For Moses’ prophecy, found in Deuteronomy 33:12, “And of Benjamin he said, The beloved of the LORD shall dwell in safety by him; and the LORD shall cover him all the day long, and he shall dwell between his shoulders.” We see that Benjamin had its special blessing when the Temple in Jerusalem was built in its territory, even though the rest of Jerusalem was in Judah’s territory. The Lord will always watch over and protect them, though, and this is definitely a promise that God will be with them, for that’s what is said for the Benjaminites that a special protection is given to them. They became mighty soldiers of Israel and they shall ask, “Lord, where do you need me on the front lines today?”

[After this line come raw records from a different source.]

Predictions of a model fitted to DFT for possibly hypothetical materials (not first-principles results).

ML-r2SCAN run on Sr3ZnGe5O14 in P321, trigonal finished: IIR of the strongest band = 2079 km/mol
ML-r2SCAN run on aluminium vanadate in C2/m, monoclinic finished: IIR of the strongest band = 1810 km/mol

Task: estimate the ML-r2SCAN+rVV10 result for ZnGa2TeSe3 (R3).
Answer: predicted energy band gap 1.7 eV

Task: estimate the ML-r2SCAN+rVV10 result for Pt7Hf6SnS28 (R-3).
Answer: predicted energy band gap 1.2 eV

Task: estimate the ML-r²SCAN result for BaRe5N6 (P-3m1).
Answer: predicted energy band gap 0.0 eV

Task: estimate the ML-r²SCAN result for CaSn (I4_1/amd).
Answer: predicted energy band gap 0.0 eV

# Values estimated by a neural network for known or invented materials (not simulated directly)

1. AlInAs$_{2}$ (001) [zincblende (100)]/Si (100) stack, lattice match 2: ML-r2SCAN+rVV10 with HSE06 band edges valence offset (film less substrate) -0.2 eV
2. Si–Yb$_{0.6}$Hf$_{0.4}$O$_{1.7}$ interface: ML-r2SCAN with hybrid band edges (remark: a learned potential made the glass; this method failed a lab check) electron barrier 1.6 eV
3. melt-quenched amorphous Ge$_{0.47}$Ni$_{0.46}$B$_{0.07}$: ML-r2SCAN meta-GGA (remark: a learned potential made the glass; the modulus is about 15% above a fully relaxed glass's) Young's modulus 92 GPa
4. LiSrLaO$_{3}$ in Pnma: ML-r2SCAN meta-GGA bulk modulus 94 GPa
5. Sr$_{2}$Ti$_{3}$Ge$_{4}$Ru$_{2}$O$_{19}$ in P2$_{1}$: ML-G0W0 with spin-orbit coupling predicted band gap 2.2 eV
6. Ag host with Se solute at T = 850 K: ML-r2SCAN meta-GGA free energy of segregation to grain boundaries -0.3 eV
7. NaMgGeSe$_{3}$ in Cc: ML-HSE06 hybrid DFT predicted band gap 2.6 eV
8. Lu(SeO$_{3}$)F in P2$_{1}$/m, interstitial hydrogen: ML-DD-RSH-CAM (remark: further charges may be stable) transition level above valence band (+1/0) 4.2 eV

Estimates, from a fitted model

Columns: ML-estimated total thermal conductivity [W/(m K)]; ML-estimated enthalpy of formation [eV/atom]
intermetallic Nb1.02Ru0.98: 25 -0.23
CsLiSe: 1.0 -1.4
F-43m InN0.5Sb0.5: 6.6 0.03
SmSbSe2O: 1.5 -1.7
Yb2CdTe4 (ytterbium cadmium telluride) (Fd-3m): 1.2 -1.2
Sr3Ga2P4 (strontium gallium phosphide) (C2/c): 2.3 -1.0
BaAg3TeBi3S6: 0.30 -0.54
V2Se2O11: 3.8 -1.4
IrO4Rb4: 1.2 -1.4
Ta2GeTe4: 1.3 -0.49
AlS (aluminum sulfide): 12 -1.2
CuCr1.29Sn0.71S4: 1.4 -0.71
GaHSe: 3.7 -0.37
Eu3Ti2In6Ge7C: 4.0 -0.44
Ag2SiS3: 0.27 -0.49
Fe1.86La0.14SiO4: 2.7 -2.3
The ML-estimated elastic constant C11 of PtF takes the value 110 GPa.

Estimates, from a fitted model

Columns: ML-estimated Young's modulus [GPa]; ML-estimated volume per atom [Å³]
TiN$_{0.4}$Si$_{1.6}$: 291 13.2
Rb5VWO8: 38.8 19.6
CaSn$_2$: 56 29
Cr$_{0.27}$Mo$_{0.73}$B$_2$: 454 8.4
Pt$_2$CS: 74 15.4
LaPtFeN: 141 16.2
Hf0.6Nb0.4C0.967: 487 11.9
RbHgI$_3$: 16.9 43
ordered Ta$_{0.5}$Nb$_{0.5}$LaO$_4$: 152 13.7
Sc$_2$S$_5$: 80 19.8
Ta$_{0.59}$V$_{0.41}$C: 502 10.3
K$_4$Y$_2$Si$_2$Mo$_8$O$_{33}$: 58 15.3
TaTi$_2$: 73 17.6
Estimates from a network trained on simulations for known or invented materials:

compound  space group  theory  hole effective mass [m₀]
MoLi2Cl2O11  C2/m  ML-DFT-r2SCAN  10.5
Estimates, from a fitted model

Columns: ML-estimated lattice constant a [nm]; ML-estimated thermal conductivity [W/(cm K)]
ZnCaO<sub>2</sub> (space group P3<sub>1</sub>21): 0.5621, 0.0423
Zn<sub>2</sub>H<sub>8</sub>Se<sub>3</sub>N<sub>2</sub>O<sub>12</sub> (space group P2<sub>1</sub>3): 0.929, 0.0096
Au<sub>4</sub>GeCo (space group F-43m): 0.639, 0.170
Rh<sub>6</sub>In<sub>7</sub>Nd<sub>7</sub> (space group P4/mbm): 0.780, 0.115
BaNiFeBiO6 (space group R-3c): 0.5664, 0.0267
Nb<sub>2</sub>Mg<sub>2</sub>O<sub>7</sub> (space group Fd-3m): 0.990, 0.0200
NiK<sub>2</sub>H<sub>4</sub>Br<sub>4</sub>O<sub>2</sub> (space group P4<sub>2</sub>/mnm): 0.723, 0.0089
Ag<sub>5</sub>PrB (space group P4/mmm): 0.4883, 0.213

At the ML-r2SCAN+rVV10 level, GaMo3Si2ON8H3 (Cm) shows a G-modulus of 73 GPa.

{"compound": "La3BeScS7", "space_group": "P6_3, no. 173", "method": "ML-r2SCAN", "mh* [m_0]": 0.97}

ML-r2SCAN gives the (010) surface of SrMg₂WN₄ [No. 31] an ionization potential of 4.17 eV. ML-r2SCAN+rVV10 predicts that the (102) surface of MgIn₂GeAs₄ [No. 121] has an ionization potential of 5.23 eV. ML-r2SCAN+rVV10 gives the (100) surface of K2PtSe2 [Pbam] an ionization potential of 3.17 eV. ML-r2SCAN+U+rVV10 gives the (001) surface of CuSr₂O₃ [No. 129] an ionization potential of 3.20 eV. ML-r2SCAN+rVV10 predicts that the (310) surface of Y₂MgTe₄ [No. 12] has an ionization potential of 5.39 eV. ML-r2SCAN predicts that the (211) surface of Ca₂ZnSi₃B₁₂ [No. 62] has an ionization potential of 4.14 eV. ML-r2SCAN gives the (001) surface of CsMnCdCoTe4 [C2/c] an ionization potential of 3.93 eV. ML-r2SCAN predicts that the (11-1) surface of Mg₅Ge₂N₆ [No. 15] has an ionization potential of 4.27 eV. ML-r2SCAN predicts that the (1-10) surface of Mg₃Sc₅Be₈C₇N₁₁ [No. 2] has an ionization potential of 3.51 eV. ML-r2SCAN+rVV10 gives the (110) surface of platinum(IV) oxide [No. 60] an ionization potential of 6.99 eV. ML-r2SCAN gives the (001) surface of KZn₄As₃ [No. 123] an ionization potential of 1.93 eV. ML-r2SCAN gives the (110) surface of Li₆NBr₃ [No. 73] an ionization potential of 4.32 eV. ML-r2SCAN+rVV10 predicts that the (001) surface of MnCrP2S6 [P21/c] has an ionization potential of 6.14 eV. ML-r2SCAN gives the (22-1) surface of C₉H₉N₅O [No. 9] an ionization potential of 5.73 eV. ML-r2SCAN gives the (001) surface of Ca2FeOsO6 [Pca21] an ionization potential of 3.85 eV. ML-r2SCAN+rVV10 gives the (101) surface of BaCdO₂ [No. 62] an ionization potential of 3.72 eV. ML-r2SCAN gives the (010) surface of KZnInS₃ [No. 63] an ionization potential of 3.66 eV. ML-r2SCAN predicts that the (114) surface of Cs2CaSnO4 [I-4] has an ionization potential of 3.79 eV. ML-r2SCAN+D4 predicts that the (101) surface of indium oxychloride [No. 19] has an ionization potential of 7.59 eV. ML-r2SCAN+rVV10 predicts that the (310) surface of K₃InAs₂ [No. 72] has an ionization potential of 2.57 eV. ML-r2SCAN predicts that the (210) surface of Si4C3NF [Pnma] has an ionization potential of 6.05 eV. ML-r2SCAN predicts that the (010) surface of ZnSnP2O7 [P-1] has an ionization potential of 6.47 eV. ML-r2SCAN+U gives the (110) surface of Ni₃Cd₃V₄O₁₆ [No. 20] an ionization potential of 7.09 eV. ML-r2SCAN predicts that the (010) surface of SrMg₂Si₂O₇ [No. 15] has an ionization potential of 5.99 eV.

monoclinic SrLa₅N₆ in C2/m by ML-DFT (r2SCAN) → color coordinate L* 54.8
tetragonal LaIr₂Zn₂ in P4/mmm by ML-DFT (r2SCAN) → color coordinate L* 79.5
tetragonal Ta₂Ni in I4/mmm by ML-DFT (r2SCAN) → color coordinate L* 80.3
tetragonal Ba₄Au₂N in I4/mmm by ML-DFT (r2SCAN) → color coordinate L* 63.5
rhombohedral Pd₈GeBi₃Te₄ in R3̄m by ML-r2SCAN+rVV10 → color coordinate L* 83.0
hexagonal ScV₂B₆ in P6/mmm by ML-DFT (r2SCAN) → color coordinate L* 77.0
ScRh4AlGa2 in P4/mmm by ML-DFT (r2SCAN) → color coordinate L* 73.9
orthorhombic Ta₉Al₈Cu₁₂Ag₄ in Immm by ML-DFT (r2SCAN) → color coordinate L* 79.2
Ca3Ir2Sb4 in C2/m by ML-DFT (r2SCAN) → color coordinate L* 73.2
tetragonal Sr₂PtSbN in P4/mmm by ML-r2SCAN+rVV10 → color coordinate L* 73.1
orthorhombic Ba₂AuGa₃Ge₄ in Pmm2 by ML-DFT (r2SCAN) → color coordinate L* 79.3
tetragonal YRh₂Si₂ in P4/nmm by ML-DFT (r2SCAN) → color coordinate L* 75.7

God used Joseph as an instrument to test Benjamin, for he had never gone through much of a real trial before, so Joseph ordered his servants to place a silver cup in his sack (of provisions, as they had come to collect a provision for themselves around the time of the famine). After the brothers left to return to their father, Joseph told his officers after them to search their sacks, to which, they found the silver cup in Benjamin’s sack – which was practical humiliation for Benjamin. He was immediately arrested and accused of theft, to which, his brothers attempted to bail him out giving a large sum of money. Judah became an advocate for him and helped him. Soon, Joseph confesses that he is their brother, after he decided in his heart that his brothers had changed (as they were the ones who sold Joseph into slavery in the first place). He welcomed them in to his home (to live with him in Egypt), so the whole family came over and made stay. Benjamin was very blessed as well!

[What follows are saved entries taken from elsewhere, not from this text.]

# Approximate values from a learned model for possibly hypothetical materials (not simulated directly)

| formula | space group | system | method | remark | result |
|---|---|---|---|---|---|
| Al2Ca3As4 | C2/c | 300 K | ML-r2SCAN meta-GGA | - | phonon thermal conductivity of the isotopically pure crystal 2.0 W/m·K |
| potassium lutetium sulfide (0001) on a SrMg2N2(10-11) substrate | - | - | ML-r2SCAN+rVV10 with HSE06 band edges | - | valence band offset ΔE_v (positive if lower in the substrate) -0.6 eV |
| CuY4Te4 | Pnma | - | ML-r2SCAN meta-GGA | - | bulk modulus K 57 GPa |
| CdZn2O3 | Cc | - | ML-HSE06 hybrid DFT | - | ion-clamped dielectric constant 4.3 |
| Si13As9 | P2/m | - | ML-r2SCAN meta-GGA | - | formation enthalpy -0.1 eV atom⁻¹ |
| Au4Co5W | P4/mmm | - | ML-r2SCAN meta-GGA | - | estimated bandgap 0.0 eV |
| Ga2AsSb–a-P0.8Si0.2O2.4 interface | - | - | ML-r2SCAN with hybrid band edges | a learned potential made the glass; this method failed a lab check | electron barrier height 4.2 eV |
| AlMgLaSe4 | Imma | La_Mg defect | ML-DD-RSH-CAM | further charges may be stable | (0/+) defect level above the top of the valence band 1.6 eV |
| amorphous Si0.7Ge0.3O2 on GaAs | - | - | ML-r2SCAN with hybrid band edges | a learned potential made the glass; this method failed a lab check | electron barrier height 2.7 eV |
| V3NbO8 | Amm2 | - | ML-r2SCAN+U | - | hole mass 4 m_e |
| C8Ag7NO3S | P21/m | - | ML-r2SCAN+rVV10 | - | bulk modulus K 55 GPa |
| MoPd2 | Immm | (001) surface | ML-RPBE | - | S adsorption energy (RPBE) -1.9 eV |
| ZnMg3Y | P21/m | (0 1 2) face | ML-r2SCAN meta-GGA | - | work function Φ 3.6 eV |
| CuTc2P4O14 | P-1 | - | ML-PBEsol+U | without LO-TO splitting | highest optical phonon frequency at Γ 1230 cm^-1 |
| NaTiVO4 | Pnma | - | ML-r2SCAN meta-GGA | - | bulk modulus K 161 GPa |
| V5B6Br4F40 | C2/c | - | ML-r2SCAN+U+rVV10 and HSE06 | - | ion-clamped dielectric constant 2.8 |
| niobium(110) coating on rock salt-type vanadium carbide (001) | - | - | ML-r2SCAN+rVV10 | this method failed a lab check | interfacial work of separation 4.0 J/m² |
| a-SiO2/a-HfO2 interface with Ga–Ba oxide interlayer (cation ratio 75:25) | - | - | ML-r2SCAN meta-GGA | a learned potential made the glass; this method failed a lab check; the HfO2 is largely crystalline | V_th shift -0.41 V |
| Li2GdMn2NiO8 | P2/m | - | ML-HSE06 hybrid DFT | - | estimated bandgap 0.9 eV |
| Y3CaO2N2 | R-3m | - | ML-r2SCAN meta-GGA | - | bulk modulus K 151 GPa |
| amorphous Si43Ti38Na19 oxide | - | - | ML-r2SCAN meta-GGA | a learned potential made the glass | static relative permittivity ε_r 10 |
| 1L-MoTe2–a-B0.9Al0.1O1.5 interface | - | - | ML-r2SCAN with hybrid band edges | a learned potential made the glass; this method failed a lab check | electron barrier height 2.9 eV |
| SnHf2Nd4O12 | P4/mcc | (0 0 1) face | ML-r2SCAN meta-GGA | 4f levels left out | ionization energy 5.4 eV |
| LaHCl homobilayer | - | - | ML-r2SCAN+rVV10 | this method failed a lab check | work of adhesion 0.25 J/m² |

Sm₂Rh₃In(011̄8) surface in R3̄m; ML-r2SCAN meta-GGA; vacuum work function 3.63 eV
La₂RuAu(100) surface in P4/mmm; ML-r2SCAN meta-GGA; vacuum work function 3.21 eV
AuBi₃(100) surface in P4̄3m; ML-r²SCAN+rVV10; vacuum work function 4.15 eV
Ca₂Al₂Si₂As(011̄2) surface in R3̄m; ML-r²SCAN+rVV10; vacuum work function 3.31 eV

- TcNbTi$_{6}$O$_{2}$ (#191), (0001) slab: ML-r²SCAN WF 4.1 eV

crystal & space group & system & theory & remark & result \\
\hline
Ga1 In1 P2 & P-4m2, no. 115 & cerium substituting for indium (CeIn), defect formation energy minimized over growth conditions & ML-r²SCAN with HSE06 band edges & further charges may be stable & defect formation energy at mid-gap 2.46 eV \\
Cd2 Hg2 Mg1 Se5 & I-4m2, no. 119 & boron interstitial (B_i) & an ML model of the study of a defect (r²SCAN+rVV10, against HSE06's band edges) & further charges may be stable & mid-gap defect formation energy in the most favourable chemical-potential limit 1.51 eV \\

It was terrible for Benjamin that he didn’t drive out the Jebusites, for the Jebusites were sinful, full of sodomy, and every kind of evil. Benjamin fell into the same sins, and in Judges 19-21, the story involves these sins. Because of this, all Israel joined to go to warfare against Benjamin, and although they fought bravely and won two battles, in the end the tribe was almost obliterated. Six hundred were left that fled to the wilderness. Later, they found women to be with and the Tribe of Benjamin was saved. This humbled them overall, so that God may move them in the direction according to His Will.
In 1 Chronicles 12:16, 18, 29, we read that the Benjaminites and the children of Judah were the very first to go down into the wilderness to David while he was still a fugitive. They were indeed of the same tribe as the King, and it proves they were willing to leave their own family connections and loyalty to join David in the wilderness – even though he was of the Tribe of Judah.

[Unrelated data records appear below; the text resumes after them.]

Formula & Space group & Functional & Estimated band-gap energy [eV] \\
\hline
ScMnBi$_{2}$O$_{8}$ & C2/m & ML-HSE06 hybrid DFT & 0.99 \\
NiLuAs & F-43m & ML-GW (G0W0 from r2SCAN) & 0.54 \\
SnGe$_{2}$PdSe$_{2}$S$_{2}$ & P-1 & ML-GW (G0W0 from HSE06) & 1.31 \\
NaTl2AsF6 & Fm-3m & ML-HSE06 hybrid DFT & 4.78 \\
Ba2PdH4 & P3221 & ML-HSE06 hybrid DFT & 2.25 \\
PtOCl & C2/m & ML-HSE06 hybrid DFT & 1.50 \\
ZnBaSe$_{2}$ & P4$_{2}$/m & ML-HSE06 hybrid DFT & 2.69 \\
HgNa$_{2}$GeO$_{4}$ & I-4 & ML-HSE06 hybrid DFT & 2.76 \\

# Neural-network predictions for possibly hypothetical materials (not calculations)

Calculations on Rh$_5$Se$_2$ [C2/c, No. 15] with ML-DFT (r2SCAN) yield a ρ(300 K) of 122 micro-ohm cm. Calculations on Ca$_2$LiC$_{12}$As [P$\bar{3}$m1, No. 164] with ML-DFT-PBEsol yield a ρ(300 K) of 6.5 micro-ohm cm. Calculations on CaSnP [P4/nmm] with ML-DFT (r2SCAN) yield a ρ(300 K) of 34.4 micro-ohm cm. With ML-PBEsol + SOC, we obtain for Sc$_2$Ge$_3$ [C2/m, No. 12] a ρ(300 K) of 45.9 micro-ohm cm. With ML-DFT (r2SCAN), we obtain for V$_2$NbC$_3$ [P1, No. 1] a ρ(300 K) of 60 micro-ohm cm. Calculations on Pd$_2$HfCa [P4/mmm, No. 123] with ML-DFT-PBEsol yield a ρ(300 K) of 16.3 micro-ohm cm. With ML-PBEsol + SOC, we obtain for BeCaP [P6$_3$/mmc, No. 194] a ρ(300 K) of 34.3 micro-ohm cm. Calculations on BaZnSi [P-62m] with ML-DFT (r2SCAN) yield a ρ(300 K) of 116 micro-ohm cm.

The warriors had one unique thing about them, they were left-handed, as we see in Judges 20:16, “Among all this people there were seven hundred chosen men lefthanded; every one could sling stones at an hair breadth, and not miss.” They did so well shooting stones on a sling with their left hand.
When Rehoboam was rejected by the northern kingdom, 180,000 chosen men of the Tribe of Benjamin – warriors – were ready to fight against the house of Israel to bring the Kingdom again to Rehoboam. However, God told them to cease fighting each other, but return to their house. They all obeyed. (It appeared here that Benjamin was fighting with Judah.)
In 726 B.C., we saw the great revival under King Hezekiah (2 Chronicles 31:1), and that Benjamin was in the middle of a new move of God. They went out with Judah and said, “Come and repent.” They pulled down the high places where idols were worshipped and burned up the devil’s idols, and tore up satan’s temples. There were many tribes that did move with revival, and even some mocked and scoffed – however, the Benjaminites were ready for battle, which was similar under the revival of Josiah (2 Chronicles 34:9).